The Healing Foundation workshop is over. (You can read about day 1 here.) We probably didn’t get as much done on evaluation as was originally planned, but many stories about, and visions for, healing were shared. There were many inspiring stories and people and I think we left with a sense of vision and hope.
It is always very moving to hear about the pain of the stolen generations, the loss of language and the loss of culture. (The stories probably took almost five hours in the end.) The stories clearly showed the importance of healing and they way various groups are approaching it.
The workshop helped clarify the intended outcomes of the Healing Foundation and when the outcomes are finalised I will post them. They centre around physical, social, emotional and spiritual wellbeing; and the importance of culture to healing.

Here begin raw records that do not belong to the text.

HfPbGe2O8 in C2/m | r2SCAN meta-GGA | wavenumber of the lowest-lying optical phonon at the Brillouin zone centre (negative if imaginary) 71.88 1/cm | mean κ_lat (T = 300 K) 13.37 W/(m·K) | mean phonon thermal conductivity κph at 300 K, excluding phonon-isotope scattering 13.46 W/(m·K)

First-principles data

Task: estimate the ωB97M-V/C-PCM//B3LYP-D4 result for the aqueous reaction SiF(OSiH3)3 + H2O → HF + Si(OH)(OSiH3)3 (undissociated molecules at 1 mol/L in pure water, no explicit solvent) (remark: checked against only a few measurements).
Answer: reaction Gibbs energy Δ_rG at 25 °C 30.3 kJ/mol

Q: What does r2SCAN+rVV10//rev-vdW-DF2 give for SiCl2(ads) on Ru(0001) (remark: the same calculation in rev-vdW-DF2 missed its lab check on binding energies)?
A: The adsorption free energy in the harmonic approximation at 200 °C and 10 Pa is -2.60 eV, the adsorption free energy in the harmonic approximation at 300 °C and 10 Pa is -2.34 eV and the adsorption free energy in the harmonic approximation at 400 °C and 10 Pa is -2.09 eV.

Task: estimate the rev-vdW-DF2//r2SCAN+rVV10 result for the reaction GeH2(g) → GeH2* (addition to dangling bonds; the Ge atom bridges the two sites) at the two atoms of one dimer (bare Si and bare Si) on clean Si(001)-2x1 (2.36 nm² slab cell) (remark: not checked against measurements).
Answer: ΔE_rxn from the separated reactants to the product -2.65 eV

Q: What does ωB97X-D3(BJ) give for gaseous Pb(OH) (name: hydroxolead)?
A: The Pb partial atomic charge (Hirshfeld) is 0.30 e, the hydroxo ligand Hirshfeld charge q(OH) is -0.30 e, the Hirshfeld spin population ρ_spin(Pb) is 0.95 and the Hirshfeld spin population of the OH ligand is 0.04.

When ThCu$_2$Cs$_2$Te$_4$ [C2/m, no. 12] is calculated with r2SCAN+rVV10 shifted to the HSE06 gap, the RI (long-wavelength limit) is 2.69, the ε$_{inf}$ is 7.22, the n(589 nm) is 3.11, the optical birefringence (λ → ∞) is 0.291, the birefringence at a wavelength of 589 nm is 0.611 and the E$_{onset}$ (direct absorption, α = 1/μm) is 1.58 eV.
TlInCl6 (space group C2); PET-OMat-S+D3(BJ) (machine-learned potential); VRH shear modulus G: 7.41 GPa; Hill-averaged Young's modulus: 18.98 GPa; highest phonon frequency at q = 0 for the cell used in the calculation: 262.1 cm-1; mixing energy relative to InCl₃ and TlCl₃ in the C2/m structure: 0.365 meV/atom; Hill-averaged Poisson ratio: 0.280
CoFe₂ (space group No. 164); PET-OMat-S (machine-learned potential); VRH shear modulus G: 86.94 GPa; Hill-averaged Young's modulus: 223.2 GPa; stiffness matrix element C11: 305.2 GPa; stiffness matrix element C12: 112.5 GPa; stiffness matrix element C13: 99.31 GPa; stiffness matrix element C33: 314.3 GPa
PdNiCo₂Rh₄Sc₈ (space group No. 10); PET-OMat-S (machine-learned potential); VRH shear modulus G: 43.75 GPa; Hill-averaged Young's modulus: 117.0 GPa; highest phonon frequency at q = 0 for the cell used in the calculation: 298.5 cm-1; mixing energy relative to Sc₄Rh₂CoPd and Sc₄Rh₂CoNi in the R-3m structure: 0.120 meV/atom; Hill-averaged Poisson ratio: 0.337; vL (polycrystal): 5.194 km s⁻¹
Pt₇Ti (space group No. 139); MACE-MPA-0 (machine-learned potential); VRH shear modulus G: 82.50 GPa; Hill-averaged Young's modulus: 222.9 GPa; stiffness matrix element C11: 333.8 GPa; stiffness matrix element C12: 215.7 GPa; stiffness matrix element C13: 204.4 GPa; stiffness matrix element C33: 330.3 GPa
Ni₄Pt₃PdFe₄Co₄ (space group No. 12); PET-OMat-S (machine-learned potential); VRH shear modulus G: 90.82 GPa; Hill-averaged Young's modulus: 230.4 GPa; highest phonon frequency at q = 0 for the cell used in the calculation: 270.5 cm-1; mixing energy relative to CoFePdNi and CoFePtNi in the P2/m structure: -0.317 meV/atom; Hill-averaged Poisson ratio: 0.269; vL (polycrystal): 4.993 km s⁻¹
MgBa (space group No. 51); PET-OMat-S (machine-learned potential); VRH shear modulus G: 9.87 GPa; Hill-averaged Young's modulus: 23.69 GPa; Hill-averaged Poisson ratio: 0.200; vL (polycrystal): 2.868 km s⁻¹; polycrystalline transverse sound velocity: 1.756 km s⁻¹; θD from elastic constants: 166.1 K
W₂Ta₂ZrHf₃Si₄ (space group No. 6); MACE-MPA-0 (machine-learned potential); VRH shear modulus G: 107.5 GPa; Hill-averaged Young's modulus: 273.7 GPa; highest phonon frequency at q = 0 for the cell used in the calculation: 379.4 cm-1; mixing energy relative to Hf₂TaWSi₂ and Zr₂TaWSi₂ in the Pmn21 structure: 0.068 meV/atom; Hill-averaged Poisson ratio: 0.274; vL (polycrystal): 5.382 km s⁻¹
ZnPt₅ (space group No. 123); PET-OMat-S (machine-learned potential); VRH shear modulus G: 56.04 GPa; Hill-averaged Young's modulus: 154.9 GPa; stiffness matrix element C11: 326.4 GPa; stiffness matrix element C12: 134.9 GPa; stiffness matrix element C13: 195.5 GPa; stiffness matrix element C33: 258.7 GPa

* rhombohedral PdCoO2(0001)/cubic TaIr3(111) stack: r²SCAN+rVV10 interfacial work of separation 5.77 J m-2, d_min (film–substrate) 2.73 Å, ΔΦ (film relative to the substrate) -0.733 eV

According to PBE0-D3(BJ), the gas-phase reaction Pt(CO)3(py) → Pt(CO)2(py) + CO (py: pyridine) has a Pt-C bond distance to the departing ligand in the reactant complex of 1.915 Å, a sum of Wiberg-Mayer bond orders to the leaving ligand of 0.81, a reciprocal of the compliance constant of the bond that breaks of 247 N/m, a Q_Bader(L), L = leaving ligand, reactant geometry of -0.14 e and a ΔE_elec for dissociation into unrelaxed fragments of 187 kJ mol⁻¹.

Computed values

compound  space group  case  method  softest optical mode frequency at q = 0 (negative if unstable) [cm⁻¹]
triclinic TaNbS₅  P1  -  MACE-MPA-0+D3(BJ) (machine-learned potential)  47.08
Sn3Ge  P-4m2  -0.8% biaxial strain in the (001) plane  GFN1-xTB (tight binding)  17.28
Calculated properties

W2NCl9 (P21/c), interstitial Ca by r2SCAN+rVV10, against HSE06's band edges → deepest defect level measured from the nearest band edge 1.20 eV
LaCuTeS (P21/c) by DFT-r2SCAN → mass density 6.31 g/cm^3, E$_{compound}$ − E$_{competing}$ phases -10 meV/atom, atomization energy per atom 4.76 eV per atom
DFT results

| crystal | space group | case | theory | remark | result | experimental value |
|---|---|---|---|---|---|---|
| Cu4BiSb3S8 | Pm, #6 | - | PBEsol | - | E_mix (ref. CuBiS2 and CuSbS2, both Pnma) 0.943 meV atom⁻¹ | - |
| MoGeSi | Fdd2, #43 | (010) surface plane, 6.6 Å film | LDA | - | DOS within ~0.2 eV of EF 0.676 states/eV per atom | - |
| Ta | Im-3m, #229 | - | spline MEAM (force field) | - | volume per atom 18.4 Å^3/atom | volume 18.06 Å³/atom (diffraction) |
| HfNb3C4 | R-3m | Y substituting for Hf, 1 in 4 | MACE-MPA-0 (machine-learned potential) | - | substitutional energy 1.68 eV | - |
| Zr2CN | R-3m, #166 | - | PBEsol | - | volume per atom 12.3 Å^3/atom | - |
| HfZrP2Cl2 | Pm, #6 | 2D sheet, 2 layers | PBE+D3(BJ) | doubtful | electron effective mass 5.01 m_0 | - |
| B27 TiSi | - | Ge-for-Si substitution (Ge_Si), 12.5% Ge | PBEsol | - | a-axis lattice constant 6.479 Å; unit-cell edge length b 3.638 Å; unit-cell edge length c 4.982 Å; ⟨dNN⟩ (dopant site, 9-fold coordination) 2.596 Å; relative change in volume per atom 0.926 % | - |
| TiPtNiAl3 | Amm2, #38 | (010) surface plane, 5.8 Å film | PBEsol | - | E_vac − EF 4.49 eV | - |
| HfTiGeSi3 | C2, #5 | (100) surface plane, 8.6 Å film | PBEsol | - | E_surf 1.84 J/m^2 | - |
| B2 KI | - | - | PBE0@PBE | - | calculated minimum direct band gap 5.259 eV | KI (Fm-3m): band gap 6.3 eV (direct) |
| PbO | P4/nmm, #129 | 2D sheet, 2 layers | rVV10 | - | electron affinity (EA) 2.57 eV | - |
| Pt3Se2S4 | - | 2D sheet | MS2 | doubtful | hole effective mass (harmonic mean over directions) 0.784 m_0 | - |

Calculated properties

When orthorhombic intermetallic Fe$_{2}$Mn [No. 71] is calculated with MACE-MPA-0 (machine-learned potential) (remark: not the ground state), the average volume per atom is 10.7 Å^3/atom.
We ran HSE06 on the (100) surface of AlNbO4 in P21 (4.9 Å film) and found that its computed smallest direct gap is 4.538 eV.
When a (001) slab of clinopyroxene MgGeO3 in C2/c, No. 15 (t_film = 5.1 Å) is calculated with HSE06@PBE, the computed smallest direct gap is 4.718 eV. Measurements on bulk MgGeO3 (Pbca) find an optical gap of 5.68 eV (polycrystal, 295 K, diffuse reflectance).
We ran PBE0@PBE on a (110) slab of zinc-blende Si0.5Ge0.5 (film thickness: 15.8 Å, termination: H) and found that its computed smallest direct gap is 2.217 eV.
We ran r2SCAN on monoclinic ordered GaAs0.5P0.5 in Cm, No. 8 and found that its computed smallest direct gap is 1.389 eV. In the lab, GaAs0.5P0.5 (alloy, F-43m) shows a smallest direct gap of 2.04 eV (polycrystal, 1e+17 carriers per cm³, 300 K, electroreflectance).
We ran HSEsol on alpha-quartz GeO2 in P3221, No. 154 and found that its computed smallest direct gap is 5.388 eV. Experimentally, it has a band gap of 6.6 eV (hexagonal, quartz type).
When a (11-20) slab of wurtzite MgSe in P63mc, No. 186 (t_film = 6.3 Å) is calculated with HSE06@PBE, the computed smallest direct gap is 3.713 eV. When bulk MgSe (zinc blende, F-43m) is measured, the band gap is 4.05 eV (300 K).
We ran HSE06@PBE on a (100) slab of orthorhombic MgCd2S3 in Pmn21, No. 31 (t_film = 6.1 Å) and found that its computed smallest direct gap is 3.149 eV.
We ran PBE on a (100) slab of tetragonal In3AsSb2 in I-4m2, No. 119 (t_film = 6.9 Å) and found that its computed smallest direct gap is 0.574 eV.
We ran PBE0 on a (001) slab of monoclinic Ca2VN3 in C2/c, No. 15 (t_film = 5.7 Å) and found that its computed smallest direct gap is 3.398 eV.
We ran PBE0 on the (100) surface of SrBiO2Cl in Cmcm (11.4 Å film) and found that its computed smallest direct gap is 3.582 eV. In experiments on bulk SrBiO2Cl (Cmcm), the band gap is 3.5 eV (powder).
When SnGeO4 in P-421m is calculated with PBE0@PBE, the computed smallest direct gap is 3.115 eV.
When the (010) surface of Sc3In2GaN6 in C2/m (14.4 Å film) is calculated with HSE06, the computed smallest direct gap is 1.679 eV.
When a (11-20) slab of rhombohedral ordered Sc0.5Al0.5N in R3m, No. 160 (t_film = 6.6 Å) is calculated with BLYP, the computed smallest direct gap is 1.912 eV.
When tetradymite (Bi2Te2S) in R-3m is calculated with PBE+D3(BJ) (remark: doubtful: the gap is so narrow that the bands may be crossed or inverted), the computed smallest direct gap is 0.097 eV. Experiment gives Bi2Te2S (R-3m) a band gap of 0.22 eV (polycrystal, from the Seebeck coefficient against temperature).
We ran PBEsol on a (110) slab of cubic K2SiF6 (t_film = 8.6 Å) and found that its computed smallest direct gap is 6.857 eV. In the lab, bulk K2SiF6 (Fm-3m) shows an optical gap of 9.6 eV (powder, 7.3 K, exciton peak in synchrotron VUV luminescence excitation spectrum).
We ran rev-vdW-DF2 on a two-dimensional crystal of rhombohedral Bi2SeTe2 in R3m, No. 160 (2-layer slab) and found that its computed smallest direct gap is 0.551 eV. In experiments on bulk Bi2SeTe2 (kawazulite, rhombohedral tetradymite-type, R-3m), the band gap is 0.3 eV (single crystal, 295 K, infrared reflectance with Kramers-Kronig analysis).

Simulation summary

TASK gives Sr$_{2}$H$_{3}$NO$_{6}$ in P$\bar{6}$2m (remark: doubtful: the differences between the cells may be largely numerical noise or rounding) a hole mass (harmonic mean over directions) of 4.493 m_e.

When YGa (Cmcm, No. 63) (+2% uniaxial strain along [100]) is calculated with hybrid DFT (HSE06), the calculated energy band gap is 0.00 eV.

Formula, System, Functional, Remark, Activation barrier from the separately adsorbed reactants [eV]
reaction Ru(MeCp)* + H* → Ru* + MeCpH* on Ru(0001), MeCpH: 1-methylcyclopentadiene, optB88-vdW//rev-vdW-DF2, "the same calculation in rev-vdW-DF2 missed its lab check; the path may rise further; only an estimate, as no saddle converged", 1.43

DFT results

According to LDA, SnMoS2Se2 (space group Pm, #6) (at 2 GPa) has a density of states within about 0.2 eV of the Fermi energy of 0.370 states/eV per atom.

According to LDA, LaCuO3 (space group Pm-3m) (at 4 GPa) has a density of states within about 0.2 eV of the Fermi energy of 0.211 states/eV per atom.

According to SOGGA, Ti2Cu3 (space group P4/nmm, #129) (+1.12% shear, axes [100] and [001]) has a density of states within about 0.2 eV of the Fermi energy of 0.484 states/eV per atom, a DOS spin polarization near EF of -5.53 % and a largest local magnetic moment (spin contribution) of 0.242 μB.

According to rSCAN, Zr2GePTe2 (space group P-4m2, #115) (fixed Zr2GeAsTe2 cell) has a density of states within about 0.2 eV of the Fermi energy of 0.301 states/eV per atom.

At the LDA level, Co4Pt5Ni (space group P4/mmm, #123) (at 1.5 GPa) shows a density of states within about 0.2 eV of the Fermi energy of 1.224 states/eV per atom, a DOS spin polarization near EF of -50.77 % and a largest local magnetic moment (spin contribution) of 1.837 μB.

At the PBEsol level, TiTe (space group P-6m2) shows a density of states within about 0.2 eV of the Fermi energy of 0.304 states/eV per atom and a mean Fermi speed of 1.929 10⁵ m/s.

When Fe3Ga (Fm-3m) is measured, the ordered moment is 1.5 μB (for Fe, 298 K, site A). According to AM05, Fe3Ga (space group Immm, #71) has a density of states within about 0.2 eV of the Fermi energy of 0.755 states/eV per atom, a mean Fermi speed of 3.001 10⁵ m/s, a DOS spin polarization near EF of -29.46 % and a largest local magnetic moment (spin contribution) of 2.279 μB.

According to HSE06, Hf5C4N (space group Immm) has a density of states within about 0.2 eV of the Fermi energy of 0.112 states/eV per atom.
{"compound": "Pd3Pt3Ge8", "space_group": "Pm", "system": "Pm-ordered, unlike-pair fraction 50%", "method": "DFT-PBEsol", "mean atomic volume [Å^3/atom]": 17.3}
{"compound": "Sc3VRu4", "space_group": "R-3m", "system": "+0.75% (0001) biaxial strain", "method": "PET-OMat-S (machine-learned potential)", "mean atomic volume [Å^3/atom]": 15.8}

Tuesday evening we finished with an informal performance by Roger Knox (who is one of the grant recipients) and the three days finished with a smoking ceremony. Kat Hope agreed to let me interview her about community engagement in the context of her work in Alice Springs, which I will post soon.
I’d like to finish this post with a quote from Aunty Milly Sandy, an inspirational Rembarunga Elder living and working in Wugularr (Beswick). It captured for me the strong sense of connection, the lack of bitterness and the strong relationship with land.
You are all my sisters and brothers. We walk in the land together but it is the tribal groups who hold the land.